Abstract—We applied Generative Adversarial Networks
(GANs) to learn a model of DOOM levels from human-designed
content. Initially, we analyzed the levels and extracted several
topological features. Then, for each level, we extracted a set of
images identifying the occupied area, the height map, the walls,
and the position of game objects. We trained two GANs: one
using plain level images, one using both the images and some of
the features extracted during the preliminary analysis. We used
the two networks to generate new levels and compared the results
to assess whether the network trained using also the topological
features could generate levels more similar to human-designed
ones. Our results show that GANs can capture intrinsic structure
of DOOM levels and appears to be a promising approach to level
generation in first person shooter games.
How long till we can generate random games completely?
adjust the game with voice commands and regenerate?
I like this game Idea but the level needs to be more vertical with more bridges etc.
i think this is really cool.
Not long, like a year or two. GANs are so insanely awesome.
Daggerfall had randomly generated dungeons. Had to , since there were probably millions of them. Not very good ones though I have to admit.
The hype on game design last years has been the procedural aproach for generatin the huge natural and urban enviroments. this idea could be useful for that.
The machine used 1088 level maps to learn this. It is a great accomplishment, but it is nowhere near randomly generated games. It is not even close to learning level map generation on its own without heavily engineered inputs. Sorry, but what you are writing is very misleading!
I didn’t actually read any of the papers here, but lstms have been creating side scroller levels for years, turning it into a gan seems pretty trivial. Keep in mind they are generating a coded representation of the scene elements, not pixels.
Let’s just be very clear for everyone first of all: This is far away from the suggested claims made in the original post or the clickbait title.
I agree that turning it into a generative adversarial network is a trivial idea. It has the advantage that you can play with the random input, so there is quite some value in this approach.
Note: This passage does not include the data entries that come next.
Computed values

| Formula | Symmetry | Method | Shear modulus of elasticity [GPa] | Modulus of elasticity [GPa] | Poisson's ratio ν | Crystallographic density Dx [g cm⁻³] | Bulk modulus B [GPa] | Elastic anisotropy index Aᵁ | observed |
|---|---|---|---|---|---|---|---|---|---|
| ZrMnPt₆ | P4/mmm | r2SCAN | 93.6 | 247 | 0.32 | 17.5 | 231 | 0.34 | - |
| Mn3Pt7 | C2/m | r2SCAN | 84.8 | 224 | 0.32 | 17 | 211 | 0.53 | - |
| Ca₃RhSn | Fmmm | r2SCAN | 20.2 | 52.7 | 0.30 | 4.29 | 44.0 | 1.2 | - |
| Sc₄AlN₃ | P6₃/mmc | r2SCAN | 111 | 267 | 0.20 | 3.76 | 147 | 0.03 | - |
| Li₃SmSb₂ | P-3m1 | r2SCAN | 35.9 | 85.3 | 0.19 | 5.24 | 45.8 | 0.92 | - |
| ZnMnSn2O6 | R3 | r2SCAN+U | 53.2 | 144 | 0.35 | 6.41 | 157 | 1.4 | - |
| Sr₃AgPtO₆ | R-3c | r2SCAN | 53.6 | 138 | 0.29 | 7.01 | 111 | 0.08 | - |
| CuCdCr₄Se₈ | F-43m | r2SCAN | 23.7 | 64.3 | 0.36 | 5.66 | 74.7 | 0.02 | - |
| ScNiGaN | P4/nmm | r2SCAN | 60.3 | 160 | 0.32 | 6.02 | 150 | 0.58 | - |
| VCoAl₅ | P4/mmm | r2SCAN | 85.2 | 206 | 0.21 | 3.92 | 117 | 0.09 | - |
| BaIrSi | P4/nmm | r2SCAN+rVV10 | 25.1 | 61.8 | 0.23 | 7.18 | 26.1 | 7.0 | - |
| Ag2Au3Ga2 | C2/m | r2SCAN | 21.8 | 61.1 | 0.40 | 12.9 | 91.3 | 1.3 | - |
| Ag₂HgI₄ | I-4 | r2SCAN+rVV10 | 5.4 | 14.9 | 0.37 | 6.03 | 19.7 | 1.5 | density = 6.02 g/cm³ |
| YSnGe | Cmcm | r2SCAN | 45.4 | 112 | 0.24 | 6.50 | 68.1 | 0.61 | - |
| CrTi₄N₅ | I4/mmm | r2SCAN | 197 | 481 | 0.22 | 5.55 | 287 | 0.13 | - |
| YRu2GaC | Cmcm | r2SCAN | 55.9 | 151 | 0.35 | 7.92 | 168 | 0.48 | - |
| Ta₃RhIr₂ | P4/mmm | r2SCAN | 106 | 282 | 0.33 | 18.1 | 281 | 0.90 | - |
| CaTa₂O₆ | P4₂/mnm | r2SCAN | 82.0 | 215 | 0.31 | 7.31 | 188 | 2.0 | - |
| YFeCo2 | R-3m | r2SCAN | 44.1 | 119 | 0.34 | 7.31 | 127 | 0.83 | - |
| Zn₃AsP | P2₁/m | r2SCAN | 21.8 | 55.2 | 0.27 | 5.18 | 33.4 | 3.7 | - |
| Ca₃Ni₂Pd₇ | R-3m | r2SCAN | 42.6 | 113 | 0.33 | 7.73 | 111 | 0.53 | - |
| CrIrTe | Cmcm | r2SCAN+rVV10 | 40.4 | 95.9 | 0.19 | 10 | 39.1 | 3.4 | - |
| Sr₂Au₃Al₆ | P-62m | r2SCAN | 35.8 | 92.6 | 0.29 | 6.56 | 74.4 | 0.05 | - |
| CuGaP₂Cl₄ | Ccce | r2SCAN+rVV10 | 7.1 | 18.3 | 0.29 | 2.88 | 14.5 | 0.89 | - |
| Sr2RuRhGe2 | P-4m2 | r2SCAN | 34.9 | 83.7 | 0.20 | 6.28 | 32.9 | 3.1 | - |
| Ta | P-42₁m | r2SCAN | 65.5 | 178 | 0.36 | 16.3 | 205 | 0.35 | Ta (Im-3m): density = 16.6 g/cm³ (bulk), bulk modulus = 191.6 GPa (single crystal, resonant ultrasound spectroscopy); Ta (P-421m): Young's modulus = 188 GPa (film, nanoindentation); Ta (bcc (A2), Im-3m): shear modulus = 69 GPa; Ta (bcc, Im-3m): Poisson's ratio = 0.35 (soft annealed) |
| V4O5F7 | P1 | r2SCAN+U | 45.6 | 92.9 | 0.02 | 3.50 | 26.1 | 1.9 | - |
| BaAuF6 | P-1 | r2SCAN | 22.9 | 58.0 | 0.27 | 6.34 | 40.0 | 1.1 | - |
| BaGaSnH | P3m1 | r2SCAN | 32.5 | 77.4 | 0.19 | 5.59 | 39.7 | 1.1 | - |
| MnInTiS₃ | Cmcm | r2SCAN | 30.0 | 70.8 | 0.18 | 4.46 | 34.9 | 0.86 | - |
| Ti3Sn7O20 | Cmmm | r2SCAN | 104 | 268 | 0.29 | 6.18 | 212 | 1.5 | - |
| YScAg4 | P4/mmm | r2SCAN | 36.7 | 96.9 | 0.32 | 7.87 | 89.5 | 1.5 | - |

There is still no guarantee that the generated levels even make sense for the game. You don’t know whether the data was sufficient to teach the neural network that levels need to be balanced and all the other central topics that matter in level design. In my opinion, it is highly likely that this sort of solutions turn into tools for level designers within a few years. But we are still far away even from that!
Ok, I had read that paper awhile ago. Your argument against it being that the levels may not be balanced or make sense is kind of thin. The generated levels will tend to be as balanced or sensical as the input data levels. Because of back propogation on the generator in the stacked, but frozen discriminator, bizarre combinations in the z vector will be penalized such that generated, non sensical levels will have higher gradients. I just don’t see how video game are any different from images or audio, GANs make short work of them all.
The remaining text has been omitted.